In my employment law class, students are always interested in sorting out how companies like Hooters can “get away” with only hiring women who, er, look a certain way. Almost every class, someone asks me whether bars can hire only “skinny” women, or women with blond hair, and so forth. I like those questions because in discussing them, students are challenged to think about how our human rights laws work.
I’ve mentioned Hooters before, when a man alleged discrimination on the basis of sex when the company wouldn’t hire him as a server. In a new lawsuit filed in Michigan, discussed in this Wall Street Journal article, two Hooters’ servers have alleged they were discriminated against when the employer told them to “to join a gym in order to lose weight and improve her looks so that she would fit better into the extra small-sized uniform.” One women who weighed 132 pounds and was 5′ 8” alleges she was placed on a 30 day “weight probation”. Here is the actual the pleading, which is an interesting read.
My employment law students may be wondering how these women have a discrimination case. What is the prohibited ground? Look at Section 5 of the Human Rights Code in Ontario to see the prohibited grounds. Which ground covers a woman’s weight or body type?
Is it sex? Could be, especially if there were male servers who were not held to the same standard of “fitness”, because the fitness standard could be a proxy for a certain female body type and only women could be held to that standard.
On the other hand, “sex” may be a harder argument if the employer requires male employees similarly to be “fit”. Perhaps that is unlikely in the case of Hooters if all servers are female (honestly, I have never been in a Hooters, so my “field research” is lacking!) Is it disability? Hardly. While being obese has occasionally been found to be a disability, weighing 132 pounds at 5’8″ clearly could not be a disability.
So, what’s left? Ethnic origin? Perhaps, if a woman could show that in her ethnicity, women a more likely to be larger than the standard required by Hooters. Presumably, some empirical social evidence would need to be called in support of that claim.

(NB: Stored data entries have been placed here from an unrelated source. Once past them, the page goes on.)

DFT results

When the gas-phase reaction GeH3(OiPr) → GeH3(OH) + propene is calculated with ωB97M(2)//PBE0-D3(BJ) (remark: not checked against measurements), the activation enthalpy at 298 K (one step) is 255.9 kJ/mol.
We ran r2SCAN-D4//PBE0-D3(BJ) on the gas-phase reaction Hf(NEt2)(OMe)3 → HfH(OMe)3 + EtN=CHMe (remark: not checked against measurements; the saddle lies below the separated products) and found that its activation enthalpy at 298 K (one step) is 149.5 kJ/mol.
We ran r2SCAN-D4//PBE0-D3(BJ) on the gas-phase reaction Zn(C2H5)Cl → ZnHCl + C2H4 (remark: the same calculation in ωB97M-V missed its lab check on main-group barriers) and found that its activation enthalpy at 298 K (one step) is 204.0 kJ/mol.
When the gas-phase reaction MoCl5 + cyclo[NHSiH2NHSiH2] → Mo(NHSiH2NHSiH2Cl)Cl4 (second reactant: a molecular model of a silazane ring of two Si; surface modeled: silicon nitride) is calculated with r2SCAN-D4//ωB97X-D3(BJ) (remark: not checked against measurements; a structure keeps a stray imaginary mode), the activation enthalpy at 298 K (from separated reactants, doublet path) is -49.5 kJ/mol.
We ran PBE0-D3(BJ)//ωB97X-D3(BJ) on the gas-phase reaction RuO4 + SiF(OSiH3)3 → RuO3(OSi(OSiH3)3)F (second reactant: a molecular model of a fluoride; surface modeled: silica) (remark: not checked against measurements; the saddle lies below the product; a lower saddle may exist) and found that its activation enthalpy at 298 K (from separated reactants, singlet path) is 132.7 kJ/mol.
We ran PBE0-D3(BJ)//ωB97X-D3(BJ) on the ligand-exchange reaction SiCl(CH3)3(g) + SiH3N(CH3)2(g) → SiCl(CH3)2(N(CH3)2)(g) + SiH3CH3(g) (remark: not checked against measurements) and found that its activation enthalpy at 298 K (from separated reactants, singlet path) is 166.8 kJ/mol.
We ran CCSD(T)//PBE0-D3(BJ) on the gas-phase reaction In(OEt)3 + H2S → In(OEt)2(SH) + EtOH (remark: not checked against measurements; the reactants first form a complex; the barrier from the reactants' complex may be much higher) and found that its activation enthalpy at 298 K (one step, from separated reactants) is -40.6 kJ/mol.
When the gas-phase reaction MoI4 + H2 → MoHI3 + HI is calculated with CCSD(T)//PBE0-D3(BJ) (remark: not checked against measurements; oxidative addition wasn't searched), the activation enthalpy at 298 K (one step, from separated reactants) is 125.2 kJ/mol.
We ran CCSD(T)//PBE0-D3(BJ) on the gas-phase reaction ZrCl3(NEt2) → ZrCl3(NHEt) + C2H4 (remark: not checked against measurements) and found that its activation enthalpy at 298 K (one step) is 304.4 kJ/mol.
We ran PBE0-D3(BJ)//ωB97X-D3(BJ) on the gas-phase reaction Hf(CH3)2Cp2 + cyclo[OSiH2OSiH2] → Hf(OSiH2OSiH2(cyclo[CHCHCHCHCH]))(CH3)2Cp (second reactant: a molecular model of a siloxane ring of two Si; surface modeled: silica) (remark: not checked against measurements) and found that its activation enthalpy at 298 K (from separated reactants, singlet path) is 60.1 kJ/mol.
We ran ωB97M(2)//PBE0-D3(BJ) on the gas-phase reaction Zr(CH3O)(MeCp)2(CH3) → Zr(HCHO)(MeCp)2 + CH4 (remark: the same calculation in ωB97M-V missed its lab check on main-group barriers) and found that its activation enthalpy at 298 K (one step) is 138.8 kJ/mol.
When the gas-phase reaction HF + Si(NH2)4 → NH3 + SiF(NH2)3 (second reactant: a molecular model of an amino group; surface modeled: silicon nitride) is calculated with r2SCAN-D4//ωB97X-D3(BJ) (remark: not checked against measurements; part of the path wasn't followed, so the barrier may be higher), the activation enthalpy at 298 K (from separated reactants, singlet path) is -11.2 kJ/mol.
When the gas-phase reaction CH3CH2SH + cyclo[OSiH2OSiH2] → CH3CH2SSiH2OSiH2OH (second reactant: a molecular model of a siloxane ring of two Si; surface modeled: silica) is calculated with CCSD(T)//ωB97X-D3(BJ) (remark: not checked against measurements), the activation enthalpy at 298 K (from separated reactants, singlet path) is 86.2 kJ/mol.
When the gas-phase reaction GaCl2(O2CH) → GaHCl2 + CO2 is calculated with ωB97M-V//PBE0-D3(BJ) (remark: not checked against measurements), the activation enthalpy at 298 K (one step) is 163.8 kJ/mol, the Gibbs energy of activation at 298 K and 1 bar (one step) is 162 kJ/mol, the Gibbs energy of activation at 500 K and 1 bar (one step) is 161 kJ/mol and the Gibbs energy of activation at 700 K and 1 bar (one step) is 160 kJ/mol.
We ran r2SCAN-D4//ωB97X-D3(BJ) on the gas-phase reaction SiCl3(CH2CH2CH3) + SiH(OSiH3)3 → Si(OSiH3)3(SiCl2(CH2CH2CH3)) + HCl (second reactant: a molecular model of a hydride; surface modeled: silica) (remark: not checked against measurements) and found that its activation enthalpy at 298 K (from separated reactants, singlet path) is 213.9 kJ/mol.
When the gas-phase reaction Zr(NiPr2)(OMe)3 → ZrH(OMe)3 + iPrN=CMe2 is calculated with ωB97M-V//PBE0-D3(BJ) (remark: not checked against measurements; the saddle lies below the separated products), the activation enthalpy at 298 K (one step) is 149.1 kJ/mol, the Gibbs energy of activation at 298 K and 1 bar (one step) is 158 kJ/mol, the Gibbs energy of activation at 500 K and 1 bar (one step) is 162 kJ/mol and the Gibbs energy of activation at 700 K and 1 bar (one step) is 165 kJ/mol.
We ran r2SCAN-D4//ωB97X-D3(BJ) on the gas-phase reaction of RhCl(CO) with NH3 giving the oxidative-addition product RhH(NH2)Cl(CO) (remark: the same calculation in ωB97M-V missed its lab check on activation energies) and found that its activation enthalpy at 298 K (from separated reactants, triplet path) is 81.8 kJ/mol.
We ran ωB97M-V//PBE0-D3(BJ) in PySCF on the gas-phase reaction InH2(OMe) → InH3 + HCHO (remark: not checked against measurements) and found that its activation enthalpy at 298 K (one step) is 120.8 kJ/mol.
We ran PBE0-D3(BJ) on the gas-phase reaction Mo(OMe)4 → MoH(OMe)3 + HCHO (remark: not checked against measurements; the saddle lies below the separated products; a ground state's spin is unsure; the products need a change of spin) and found that its activation enthalpy at 298 K (one step) is 80.2 kJ/mol and its activation entropy at 298 K and 1 bar (one step) is -29 J/(mol K).
We ran ωB97M-V//ωB97X-D3(BJ) on the gas-phase protolysis Cu(acac)2 + HCOOH → Cu(HCOO)(acac) + Hacac (Hacac: acetylacetone (enol), acac: acetylacetonate) (remark: this method missed its lab check on activation energies; the saddle lies below the separated products) and found that its activation enthalpy at 298 K (from separated reactants, doublet path) is -4.6 kJ/mol.
When the gas-phase reaction V(NEt2)4 + H2O → V(NEt2)3(OH) + HNEt2 is calculated with r2SCAN-D4//PBE0-D3(BJ) (remark: not checked against measurements; the barrier from the reactants' complex may be much higher), the activation enthalpy at 298 K (one step, from separated reactants) is 17.2 kJ/mol.
We ran PW6B95-D3(BJ)//ωB97X-D3(BJ) on the gas-phase ligand-exchange reaction AlH(CH3)2 + SiH2Cl2 → AlH2(CH3) + SiHCl2CH3 (remark: not checked against measurements) and found that its activation enthalpy at 298 K (from separated reactants, singlet path) is 55.6 kJ/mol.
We ran ωB97M-V//PBE0-D3(BJ) on the gas-phase reaction BCl2(NEt2) → BHCl2 + EtN=CHMe (remark: not checked against measurements) and found that its activation enthalpy at 298 K (one step) is 243.1 kJ/mol, its Gibbs energy of activation at 298 K and 1 bar (one step) is 244 kJ/mol, its Gibbs energy of activation at 500 K and 1 bar (one step) is 243 kJ/mol and its Gibbs energy of activation at 700 K and 1 bar (one step) is 242 kJ/mol.
When the gas-phase abstraction SiCl4 + CH3 → SiCl3 + CH3Cl is calculated with PBE0-D3(BJ)//ωB97X-D3(BJ) (remark: the same calculation in ωB97M-V missed its lab check on activation energies), the activation enthalpy at 298 K (from separated reactants, doublet path) is 109.0 kJ/mol.
We ran ωB97M-V//ωB97X-D3(BJ) on the reaction of SiH2Cl2 with H2O2 to form SiHCl2OOH and H2 in the gas phase (remark: this method missed its lab check on activation energies) and found that its activation enthalpy at 298 K (from separated reactants, singlet path) is 128.6 kJ/mol.
When the gas-phase reaction Al(iPr)3 + H2O → Al(iPr)2(OH) + C3H8 is calculated with ωB97M(2)//PBE0-D3(BJ) (remark: not checked against measurements; the reactants first form a complex; the barrier from the reactants' complex may be much higher), the activation enthalpy at 298 K (one step, from separated reactants) is -17.5 kJ/mol.
We ran ωB97M-V//PBE0-D3(BJ) on the gas-phase reaction Si3H8 + NH3 → SiH(SiH3)2(NH2) + H2 (remark: not checked against measurements; the barrier from the reactants' complex may be much higher) and found that its activation enthalpy at 298 K (one step, from separated reactants) is 151.6 kJ/mol, its Gibbs energy of activation at 298 K and 1 bar (one step, from separated reactants) is 198 kJ/mol, its Gibbs energy of activation at 500 K and 1 bar (one step, from separated reactants) is 229 kJ/mol and its Gibbs energy of activation at 700 K and 1 bar (one step, from separated reactants) is 260 kJ/mol.
When the vapor-phase reaction of the amidinate Rh(Me-amd)(CO) with H2O yielding RhH(Me-amd)(OH)(CO) (Me-amd: N,N'-dimethylacetamidinate) is calculated with PBE0-D3(BJ)//ωB97X-D3(BJ) (remark: the same calculation in ωB97M-V missed its lab check on activation energies), the activation enthalpy at 298 K (from separated reactants, singlet path) is 13.2 kJ/mol.
We ran ωB97M-V//ωB97X-D3(BJ) on the gas-phase ligand exchange SiH2Cl2 + AlI3 → SiH2ClI + AlClI2 (remark: not checked against measurements) and found that its activation enthalpy at 298 K (from separated reactants, singlet path) is 41.9 kJ/mol.
We ran ωB97M-V//PBE0-D3(BJ) on the gas-phase reaction In(OMe)3 → InH(OMe)2 + HCHO (remark: not checked against measurements) and found that its activation enthalpy at 298 K (one step) is 133.0 kJ/mol, its Gibbs energy of activation at 298 K and 1 bar (one step) is 137 kJ/mol, its Gibbs energy of activation at 500 K and 1 bar (one step) is 138 kJ/mol and its Gibbs energy of activation at 700 K and 1 bar (one step) is 139 kJ/mol.
When the gas-phase abstraction reaction of TaF5 with SiH3 to give TaF4 and SiH3F is calculated with PW6B95-D3(BJ)//ωB97X-D3(BJ) (remark: the same calculation in ωB97M-V missed its lab check on activation energies; strong spin-orbit coupling is left out), the activation enthalpy at 298 K (from separated reactants, doublet path) is -1.5 kJ/mol.
When the reaction of NbBr5 with HCOOH to form Nb(HCOO)Br4 and HBr in the gas phase is calculated with ωB97M-V//ωB97X-D3(BJ) (remark: this method missed its lab check on activation energies), the activation enthalpy at 298 K (from separated reactants, singlet path) is -2.9 kJ/mol.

The difficulty for these sorts of cases in which employers want women who have a certain “look”, or a certain body type, is that our human rights statutes don’t usually prohibit discrimination on the basis of physical appearance, weight, “attractiveness”, or bust size. That means employers are free to pick and choose women according to these factors, unless the women can somehow bring themselves within a prohibited ground. I’ve discussed this before, in this entry, picked up by the Globe and Mail (Too Ugly to Land a Job?)
The Michigan Hooters’ employees have an easier case it seems than would a Canadian Hooters’ employee. The law there prohibits discrimination on the basis of “weight” and “height”. Amazing.
Do you think that Canadian human rights statutes should be amended to include weight, height, or physical appearance as prohibited grounds?
Why do you think that governments are concerned about legislating a prohibition on “appearance” discrimination?